# TEXT SHOWN
You are viewing a plain text version of this content. The canonical link for it is here.

Posted to dev@giraph.apache.org by Eli Reisman <in...@gmail.com> on 2012/09/01 01:25:58 UTC

Re: [jira] [Commented] (GIRAPH-273) Aggregators shouldn't use Zookeeper

With 2000 workers, thats 2000 extra connections in the system. We run
Giraph/Netty on the same cluster as existing jobs that use Hadoop RPC so
network resources are sometimes at a premium. These jobs are often running
on the same boxes as our worker mappers are running, and the scheduling is
not under our control or particularly suited to Giraph. I'm not too
familiar with the aggregator code but it seems like if you have an idea for
an implementation that doesn't use a barrier, I agree with Avery that this
doesn't preclude the tree option in that scenario either.

On the other hand, if you have a specialized use case, maybe the easiest
thing would be to do what it takes to make your map aggregator work however
you like and have it be command-line optional, and just leave the existing
ZK implementation in place for the rest of the use cases. Have you had
problems with needing more standard aggregators and ZK nodes not holding
enough data, or is this map aggregator driving your need for this feature?
Can I ask what algorithm you're implementing that requires a globally
aggregated map at every superstep? Have you guys noticed performance or
speed issues with the existing ZK implementation as you add aggregators to
an application?

Anyway I'm not firmly for or against any of this stuff, just curious. If
you find an implementation that works for you that sounds great. If it was
optional with the existing version or the tree available, that would
probably save us some headache here when we share a cluster (which is
almost all the time.)

# DIRECTIONS FOR THIS TASK
According to the mailing list message on Giraph aggregators, how many extra connections would be in the system with 2000 workers?

# STORED DATA
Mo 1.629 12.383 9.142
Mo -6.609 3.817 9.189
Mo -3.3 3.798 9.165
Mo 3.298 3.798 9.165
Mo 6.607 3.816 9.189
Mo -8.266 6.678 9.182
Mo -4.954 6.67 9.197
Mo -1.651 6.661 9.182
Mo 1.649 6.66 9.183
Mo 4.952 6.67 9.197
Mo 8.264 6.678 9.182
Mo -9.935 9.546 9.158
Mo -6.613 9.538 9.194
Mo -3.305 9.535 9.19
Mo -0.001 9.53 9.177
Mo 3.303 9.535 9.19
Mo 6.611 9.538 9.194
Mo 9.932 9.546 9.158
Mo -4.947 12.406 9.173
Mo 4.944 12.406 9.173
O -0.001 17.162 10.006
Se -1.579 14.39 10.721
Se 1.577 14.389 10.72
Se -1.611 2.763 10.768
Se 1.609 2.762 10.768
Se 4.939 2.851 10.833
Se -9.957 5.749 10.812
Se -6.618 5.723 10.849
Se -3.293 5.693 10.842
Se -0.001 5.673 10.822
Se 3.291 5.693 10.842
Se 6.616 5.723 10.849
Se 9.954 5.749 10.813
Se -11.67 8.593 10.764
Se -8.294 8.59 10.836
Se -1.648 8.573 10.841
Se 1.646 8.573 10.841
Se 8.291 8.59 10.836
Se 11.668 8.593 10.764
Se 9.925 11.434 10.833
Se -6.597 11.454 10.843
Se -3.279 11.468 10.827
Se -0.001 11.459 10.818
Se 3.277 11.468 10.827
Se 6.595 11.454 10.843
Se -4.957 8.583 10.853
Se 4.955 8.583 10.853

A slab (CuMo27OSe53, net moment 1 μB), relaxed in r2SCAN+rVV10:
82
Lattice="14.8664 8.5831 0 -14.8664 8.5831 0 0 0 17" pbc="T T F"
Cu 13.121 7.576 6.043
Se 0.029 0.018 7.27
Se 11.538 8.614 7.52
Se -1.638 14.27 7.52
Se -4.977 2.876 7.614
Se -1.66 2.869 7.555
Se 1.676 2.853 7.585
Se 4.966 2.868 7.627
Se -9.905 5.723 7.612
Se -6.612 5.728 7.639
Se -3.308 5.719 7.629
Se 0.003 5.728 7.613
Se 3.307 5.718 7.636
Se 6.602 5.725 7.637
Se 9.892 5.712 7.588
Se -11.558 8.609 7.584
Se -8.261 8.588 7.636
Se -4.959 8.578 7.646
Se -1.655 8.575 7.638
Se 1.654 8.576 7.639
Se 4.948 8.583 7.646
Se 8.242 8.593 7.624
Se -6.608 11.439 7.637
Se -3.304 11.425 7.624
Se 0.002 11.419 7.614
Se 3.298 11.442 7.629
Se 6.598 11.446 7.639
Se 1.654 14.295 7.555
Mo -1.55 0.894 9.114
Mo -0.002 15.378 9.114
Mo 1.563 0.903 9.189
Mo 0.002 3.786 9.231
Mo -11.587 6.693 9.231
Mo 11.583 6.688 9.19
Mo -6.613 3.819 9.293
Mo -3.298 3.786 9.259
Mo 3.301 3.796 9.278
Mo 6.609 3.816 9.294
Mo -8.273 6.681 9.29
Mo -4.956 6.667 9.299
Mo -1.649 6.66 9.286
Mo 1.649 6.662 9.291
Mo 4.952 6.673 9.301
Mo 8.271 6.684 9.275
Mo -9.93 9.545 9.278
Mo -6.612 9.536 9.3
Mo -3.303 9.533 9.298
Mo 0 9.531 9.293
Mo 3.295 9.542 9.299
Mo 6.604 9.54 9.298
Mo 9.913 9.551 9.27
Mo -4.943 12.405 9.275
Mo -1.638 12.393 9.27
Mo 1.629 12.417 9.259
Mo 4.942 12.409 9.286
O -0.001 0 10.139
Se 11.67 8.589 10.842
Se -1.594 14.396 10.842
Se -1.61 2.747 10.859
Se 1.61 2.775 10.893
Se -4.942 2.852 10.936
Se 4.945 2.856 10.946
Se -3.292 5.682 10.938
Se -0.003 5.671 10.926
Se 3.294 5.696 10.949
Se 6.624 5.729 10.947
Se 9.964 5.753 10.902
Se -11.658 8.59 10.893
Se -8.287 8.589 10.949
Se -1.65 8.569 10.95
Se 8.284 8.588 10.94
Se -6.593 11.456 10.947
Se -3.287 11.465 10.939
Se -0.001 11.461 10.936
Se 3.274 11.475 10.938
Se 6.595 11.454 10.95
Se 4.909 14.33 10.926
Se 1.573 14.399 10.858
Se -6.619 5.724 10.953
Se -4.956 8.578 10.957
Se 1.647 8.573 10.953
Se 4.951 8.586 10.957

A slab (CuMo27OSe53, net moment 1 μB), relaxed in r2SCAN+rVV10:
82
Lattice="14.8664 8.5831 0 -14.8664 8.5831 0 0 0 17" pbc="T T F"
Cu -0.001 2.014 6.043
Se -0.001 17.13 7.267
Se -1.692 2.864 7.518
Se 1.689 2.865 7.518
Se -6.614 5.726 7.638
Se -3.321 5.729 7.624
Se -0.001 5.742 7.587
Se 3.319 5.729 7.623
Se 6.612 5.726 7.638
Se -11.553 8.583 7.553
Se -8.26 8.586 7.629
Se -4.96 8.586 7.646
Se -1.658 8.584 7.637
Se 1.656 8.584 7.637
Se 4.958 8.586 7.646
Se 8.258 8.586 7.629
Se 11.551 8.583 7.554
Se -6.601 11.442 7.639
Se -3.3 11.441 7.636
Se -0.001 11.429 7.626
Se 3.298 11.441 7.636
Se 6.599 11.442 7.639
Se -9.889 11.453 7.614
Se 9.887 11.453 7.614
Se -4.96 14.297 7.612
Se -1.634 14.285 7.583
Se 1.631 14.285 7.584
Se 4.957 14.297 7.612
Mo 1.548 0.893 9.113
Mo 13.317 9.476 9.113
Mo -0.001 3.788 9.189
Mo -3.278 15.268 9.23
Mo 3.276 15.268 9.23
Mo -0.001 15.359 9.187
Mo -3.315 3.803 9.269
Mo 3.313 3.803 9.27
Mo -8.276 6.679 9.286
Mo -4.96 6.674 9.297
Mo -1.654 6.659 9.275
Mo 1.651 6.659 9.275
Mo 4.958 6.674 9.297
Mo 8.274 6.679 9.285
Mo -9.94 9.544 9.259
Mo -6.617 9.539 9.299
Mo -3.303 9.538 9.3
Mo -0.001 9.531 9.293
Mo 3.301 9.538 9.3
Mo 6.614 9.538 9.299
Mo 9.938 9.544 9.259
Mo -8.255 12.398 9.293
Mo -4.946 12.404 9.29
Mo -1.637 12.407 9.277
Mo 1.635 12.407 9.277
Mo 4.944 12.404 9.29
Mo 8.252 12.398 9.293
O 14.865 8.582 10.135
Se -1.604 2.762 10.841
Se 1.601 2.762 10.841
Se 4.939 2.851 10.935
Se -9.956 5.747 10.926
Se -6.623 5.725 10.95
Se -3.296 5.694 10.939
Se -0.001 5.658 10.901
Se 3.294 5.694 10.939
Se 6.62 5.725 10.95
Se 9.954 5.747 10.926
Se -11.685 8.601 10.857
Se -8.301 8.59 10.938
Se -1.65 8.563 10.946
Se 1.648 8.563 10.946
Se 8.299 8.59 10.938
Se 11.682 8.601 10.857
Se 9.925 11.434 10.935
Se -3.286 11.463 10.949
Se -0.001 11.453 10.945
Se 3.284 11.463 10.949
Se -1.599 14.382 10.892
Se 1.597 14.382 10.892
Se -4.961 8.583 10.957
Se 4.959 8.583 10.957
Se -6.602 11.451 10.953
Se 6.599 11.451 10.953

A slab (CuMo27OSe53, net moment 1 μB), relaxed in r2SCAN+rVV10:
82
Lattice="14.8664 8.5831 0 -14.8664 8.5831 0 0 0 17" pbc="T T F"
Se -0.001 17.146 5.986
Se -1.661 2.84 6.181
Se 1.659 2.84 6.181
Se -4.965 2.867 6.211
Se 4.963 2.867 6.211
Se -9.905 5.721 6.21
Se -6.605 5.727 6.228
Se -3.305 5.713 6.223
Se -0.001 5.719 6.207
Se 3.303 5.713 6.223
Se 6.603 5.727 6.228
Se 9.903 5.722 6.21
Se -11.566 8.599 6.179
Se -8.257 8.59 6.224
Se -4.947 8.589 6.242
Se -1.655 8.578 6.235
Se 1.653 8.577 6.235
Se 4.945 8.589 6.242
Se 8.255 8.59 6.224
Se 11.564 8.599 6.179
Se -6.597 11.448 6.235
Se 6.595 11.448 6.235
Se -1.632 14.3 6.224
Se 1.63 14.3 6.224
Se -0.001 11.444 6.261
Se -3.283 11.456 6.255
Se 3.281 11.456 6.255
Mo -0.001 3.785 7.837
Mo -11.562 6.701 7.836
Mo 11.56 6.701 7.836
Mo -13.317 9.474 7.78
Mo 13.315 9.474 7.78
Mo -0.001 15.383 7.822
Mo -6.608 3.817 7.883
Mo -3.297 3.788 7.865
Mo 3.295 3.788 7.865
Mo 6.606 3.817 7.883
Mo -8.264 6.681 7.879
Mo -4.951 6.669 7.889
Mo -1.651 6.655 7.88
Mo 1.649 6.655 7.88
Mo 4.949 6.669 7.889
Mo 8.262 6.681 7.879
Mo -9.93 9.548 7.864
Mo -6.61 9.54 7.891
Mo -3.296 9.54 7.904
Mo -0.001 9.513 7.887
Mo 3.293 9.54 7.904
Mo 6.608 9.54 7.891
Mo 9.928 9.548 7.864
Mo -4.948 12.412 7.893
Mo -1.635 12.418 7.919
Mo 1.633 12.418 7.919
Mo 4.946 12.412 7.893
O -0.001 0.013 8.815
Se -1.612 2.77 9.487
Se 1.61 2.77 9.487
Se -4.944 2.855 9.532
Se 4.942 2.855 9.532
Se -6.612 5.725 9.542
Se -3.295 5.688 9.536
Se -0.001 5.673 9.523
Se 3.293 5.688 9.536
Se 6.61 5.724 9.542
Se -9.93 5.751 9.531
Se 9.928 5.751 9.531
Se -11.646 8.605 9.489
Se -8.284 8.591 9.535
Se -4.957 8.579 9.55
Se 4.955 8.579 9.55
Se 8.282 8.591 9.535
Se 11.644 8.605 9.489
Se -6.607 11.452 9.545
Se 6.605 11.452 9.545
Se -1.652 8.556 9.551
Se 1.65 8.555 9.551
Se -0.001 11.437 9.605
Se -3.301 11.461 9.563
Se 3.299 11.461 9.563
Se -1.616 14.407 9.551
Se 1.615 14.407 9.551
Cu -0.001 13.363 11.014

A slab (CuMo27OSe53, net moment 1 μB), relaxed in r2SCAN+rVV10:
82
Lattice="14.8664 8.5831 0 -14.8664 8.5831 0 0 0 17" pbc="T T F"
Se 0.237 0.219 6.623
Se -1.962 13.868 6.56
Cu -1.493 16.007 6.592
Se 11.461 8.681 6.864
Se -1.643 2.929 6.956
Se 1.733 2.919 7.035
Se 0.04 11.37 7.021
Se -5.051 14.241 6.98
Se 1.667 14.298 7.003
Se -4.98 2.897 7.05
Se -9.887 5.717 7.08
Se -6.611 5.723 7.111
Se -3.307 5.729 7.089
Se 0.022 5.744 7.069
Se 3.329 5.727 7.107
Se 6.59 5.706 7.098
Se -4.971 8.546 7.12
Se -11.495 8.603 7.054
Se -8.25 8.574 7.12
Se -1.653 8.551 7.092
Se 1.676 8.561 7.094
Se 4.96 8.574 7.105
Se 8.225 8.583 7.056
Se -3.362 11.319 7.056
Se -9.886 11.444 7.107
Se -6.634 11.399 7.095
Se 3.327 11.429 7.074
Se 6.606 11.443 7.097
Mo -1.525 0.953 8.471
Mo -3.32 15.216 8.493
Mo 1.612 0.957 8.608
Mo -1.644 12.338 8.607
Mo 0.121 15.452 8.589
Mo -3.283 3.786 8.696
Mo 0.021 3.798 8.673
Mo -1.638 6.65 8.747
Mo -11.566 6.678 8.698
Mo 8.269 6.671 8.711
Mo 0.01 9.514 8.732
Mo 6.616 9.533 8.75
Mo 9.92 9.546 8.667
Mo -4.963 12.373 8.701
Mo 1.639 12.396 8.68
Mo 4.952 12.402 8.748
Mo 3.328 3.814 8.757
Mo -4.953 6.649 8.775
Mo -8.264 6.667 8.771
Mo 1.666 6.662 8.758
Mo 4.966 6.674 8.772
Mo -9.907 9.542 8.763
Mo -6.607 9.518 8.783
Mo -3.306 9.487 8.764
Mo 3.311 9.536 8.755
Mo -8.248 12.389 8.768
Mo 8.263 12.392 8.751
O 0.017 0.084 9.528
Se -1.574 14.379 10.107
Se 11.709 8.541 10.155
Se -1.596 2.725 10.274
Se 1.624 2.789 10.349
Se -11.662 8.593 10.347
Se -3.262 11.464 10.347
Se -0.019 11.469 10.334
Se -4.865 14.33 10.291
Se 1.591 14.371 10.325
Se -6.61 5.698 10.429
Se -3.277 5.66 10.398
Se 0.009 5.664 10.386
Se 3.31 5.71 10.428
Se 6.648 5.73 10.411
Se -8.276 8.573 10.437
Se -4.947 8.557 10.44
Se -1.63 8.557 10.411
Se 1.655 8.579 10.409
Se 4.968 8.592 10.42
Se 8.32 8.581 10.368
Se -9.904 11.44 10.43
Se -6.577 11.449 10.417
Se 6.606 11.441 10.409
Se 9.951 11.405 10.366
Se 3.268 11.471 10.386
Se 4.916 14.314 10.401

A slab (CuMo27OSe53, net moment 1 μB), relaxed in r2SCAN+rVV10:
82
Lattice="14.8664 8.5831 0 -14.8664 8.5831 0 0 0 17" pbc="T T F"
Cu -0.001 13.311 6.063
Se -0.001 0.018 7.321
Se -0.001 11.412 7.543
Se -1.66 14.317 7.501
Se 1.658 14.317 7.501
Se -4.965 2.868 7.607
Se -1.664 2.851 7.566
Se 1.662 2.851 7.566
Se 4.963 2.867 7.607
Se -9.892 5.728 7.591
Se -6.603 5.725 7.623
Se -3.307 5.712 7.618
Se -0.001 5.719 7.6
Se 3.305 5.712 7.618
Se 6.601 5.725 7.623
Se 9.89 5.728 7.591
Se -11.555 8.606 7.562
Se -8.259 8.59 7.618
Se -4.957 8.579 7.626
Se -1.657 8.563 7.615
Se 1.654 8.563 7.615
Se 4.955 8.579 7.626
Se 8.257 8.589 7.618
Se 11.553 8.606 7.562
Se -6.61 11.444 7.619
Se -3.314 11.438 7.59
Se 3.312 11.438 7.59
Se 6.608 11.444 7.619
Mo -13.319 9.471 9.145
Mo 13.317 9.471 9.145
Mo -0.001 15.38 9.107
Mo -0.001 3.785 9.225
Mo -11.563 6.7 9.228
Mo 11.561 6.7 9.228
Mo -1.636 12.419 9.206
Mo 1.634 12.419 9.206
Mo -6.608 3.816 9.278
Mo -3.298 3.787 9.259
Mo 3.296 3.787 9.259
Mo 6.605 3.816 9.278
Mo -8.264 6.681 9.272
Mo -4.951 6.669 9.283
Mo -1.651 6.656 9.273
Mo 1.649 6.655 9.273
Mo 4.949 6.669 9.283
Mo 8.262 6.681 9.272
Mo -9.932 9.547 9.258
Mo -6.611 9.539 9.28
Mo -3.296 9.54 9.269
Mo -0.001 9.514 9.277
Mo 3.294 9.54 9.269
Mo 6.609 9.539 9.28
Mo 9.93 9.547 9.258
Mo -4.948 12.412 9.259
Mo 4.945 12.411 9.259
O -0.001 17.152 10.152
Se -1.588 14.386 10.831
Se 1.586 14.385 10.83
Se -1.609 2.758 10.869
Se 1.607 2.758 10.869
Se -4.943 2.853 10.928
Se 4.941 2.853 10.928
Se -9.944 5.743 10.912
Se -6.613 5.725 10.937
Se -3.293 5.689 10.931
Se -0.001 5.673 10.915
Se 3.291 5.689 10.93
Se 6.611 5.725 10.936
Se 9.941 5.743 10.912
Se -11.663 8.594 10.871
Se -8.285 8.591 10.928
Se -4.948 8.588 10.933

# EXERCISE RESPONSE
2000 extra connections.